Prove that \(o(g(n)) \cap \omega(g(n))\) is the empty set.

#### Using Classical Definitions

By definition, \(o(g(n))\) is the set of functions \(f(n)\) such that \(0 \le f(n) < c_1g(n)\) for any positive constant \(c_1 > 0\) and all \(n \ge n_0\).

And, \(\omega(g(n))\) is the set of functions \(f(n)\) such that \(0 \le c_2g(n) < f(n)\) for any positive constant \(c_2 > 0\) and all \(n \ge n_0\).

So, \(o(g(n)) \cap \omega(g(n))\) is the set of functions \(f(n)\) such that,

\[0 \le c_2g(n) < f(n) < c_1g(n)\]Now, the above inequality cannot be true asymptotically as \(n\) becomes very large, \(f(n)\) cannot be simultaneously greater than \(c_2g(n)\) and less than \(c_1g(n)\) for any constants \(c_1, c_2 > 0\)

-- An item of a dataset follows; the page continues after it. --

Estimated by a model fitted to DFT

4H-SiC in P6₃mc, no. 186, defect pair of tin substituting for carbon and a missing silicon atom by surrogate HSE06 → pair binding energy (energy released on pairing) for (Sn_C–v_Si)⁰ formed from Sn_C⁰ + v_Si⁰ 4.47 eV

Hence, no such \(f(n)\) exists, i.e. the intersection is indeed the empty set.

#### Using Limit Definitions

We can use the limit definitions of \(o(n)\) and \(\omega(n)\) to draw same conclusion.

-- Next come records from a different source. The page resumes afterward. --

Surrogate-model predictions

crystal; functional; remark; result
In (110)/NaLuS2 (10-14) junction; ML-estimated r²SCAN+rVV10; this method failed a lab check: work of separation; ideal work of separation (W_sep) 0.46 J/m^2
Pm-3m RuAl(110) on P-3m1 Ba3MgNb2O9(01-11); ML-estimated r²SCAN+rVV10; this method failed a lab check: work of separation; ideal work of separation (W_sep) 1.64 J/m^2
C2/m Zn2V2O7(110) on P-3m1 Sm2O2S(0001); ML-estimated r²SCAN+rVV10; -; ideal work of separation (W_sep) 1.24 J/m^2
V8N (100)/AgLaOS (001) junction; ML-estimated r²SCAN+rVV10; this method failed a lab check: work of separation; ideal work of separation (W_sep) 2.85 J/m^2
Cu2S (100)/InS (010) junction; ML-estimated r²SCAN+rVV10; -; ideal work of separation (W_sep) 0.62 J/m^2
Pm-3m FeCo(110) on Fm-3m SrF2(111); ML-estimated r²SCAN+rVV10; this method failed a lab check: work of separation; ideal work of separation (W_sep) 0.56 J/m^2
YB6 (110)/LuPd (110) junction; ML-estimated r²SCAN+rVV10; -; ideal work of separation (W_sep) 2.82 J/m^2
WB (001)/Ta4N5 (001) junction; ML-estimated r²SCAN+rVV10; -; ideal work of separation (W_sep) 3.35 J/m^2
Ti3InN (100)/rhombohedral InSe (0001) junction; ML-estimated r²SCAN+rVV10; this method failed a lab check: work of separation; ideal work of separation (W_sep) 1.8 J/m^2
CoSn (0001)/BaMg2As2 (0001) junction; ML-estimated r²SCAN+rVV10; this method failed a lab check: work of separation; ideal work of separation (W_sep) 1.48 J/m^2
WC (10-10)/Cu2CdSnTe4 (103) junction; ML-estimated r²SCAN+rVV10; this method failed a lab check: work of separation; ideal work of separation (W_sep) 1.23 J/m^2
matlockite-type BiOCl (001) covered by Sr (111); ML-estimated r²SCAN+rVV10; this method failed a lab check: a work of adhesion's change between two substrates; separation work 0.84 J/m^2
Pm-3n W(111) on R-3m Sb2Te2Se(0001); ML-estimated r²SCAN+rVV10; this method failed a lab check: work of separation; ideal work of separation (W_sep) 3.08 J/m^2
Fd-3m LaRu2(100) on Fm-3m Pb(100); ML-estimated r²SCAN+rVV10; -; ideal work of separation (W_sep) 1.95 J/m^2
LiCoO2 (10-14)/NaLuS2 (0001) junction; ML-estimated r²SCAN+rVV10; -; ideal work of separation (W_sep) 0.46 J/m^2
NbAs (001)/CrI3 (0001) junction; ML-estimated r²SCAN+rVV10; this method failed a lab check: work of separation; ideal work of separation (W_sep) 1.57 J/m^2
Cu3Sn (100)/LaRh2 (111) junction; ML-estimated r²SCAN+rVV10; -; ideal work of separation (W_sep) 2.59 J/m^2
P-3m1 Ni2In3(10-10) on P4/mbm Mo3B2(110); ML-estimated r²SCAN+rVV10; -; ideal work of separation (W_sep) 3.67 J/m^2
Pt2B (0001)/CuGaS2 (110) junction; ML-estimated r²SCAN+rVV10; this method failed a lab check: work of separation; ideal work of separation (W_sep) 1.58 J/m^2
Pd4S (100)/TbHg (110) junction; ML-estimated r²SCAN+rVV10; -; ideal work of separation (W_sep) 3.46 J/m^2
IrGe (001)/PbS (111) junction; ML-estimated r²SCAN+rVV10; this method failed a lab check: work of separation; ideal work of separation (W_sep) 0.86 J/m^2
NiSb (10-11)/Zr3Te (101) junction; ML-estimated r²SCAN+rVV10; -; ideal work of separation (W_sep) 3.02 J/m^2
fluorite-type PbF2 (111) covered by Au (001); ML-estimated r²SCAN+rVV10; this method failed a lab check: a work of adhesion's change between two substrates; separation work 0.61 J/m^2
Pb (110)/LiPb (11-20) junction; ML-estimated r²SCAN+rVV10; -; ideal work of separation (W_sep) 0.93 J/m^2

\[o(g(n)) = \lim_{n \to \infty} \frac {f(n)} {g(n)} = 0\]and

\[\omega(g(n)) = \lim_{n \to \infty} \frac {f(n)} {g(n)} = \infty\]Both of these cannot hold true as \(n\) approaches \(\infty\).

Hence, no such \(f(n)\) exists, i.e. the intersection is indeed the empty set.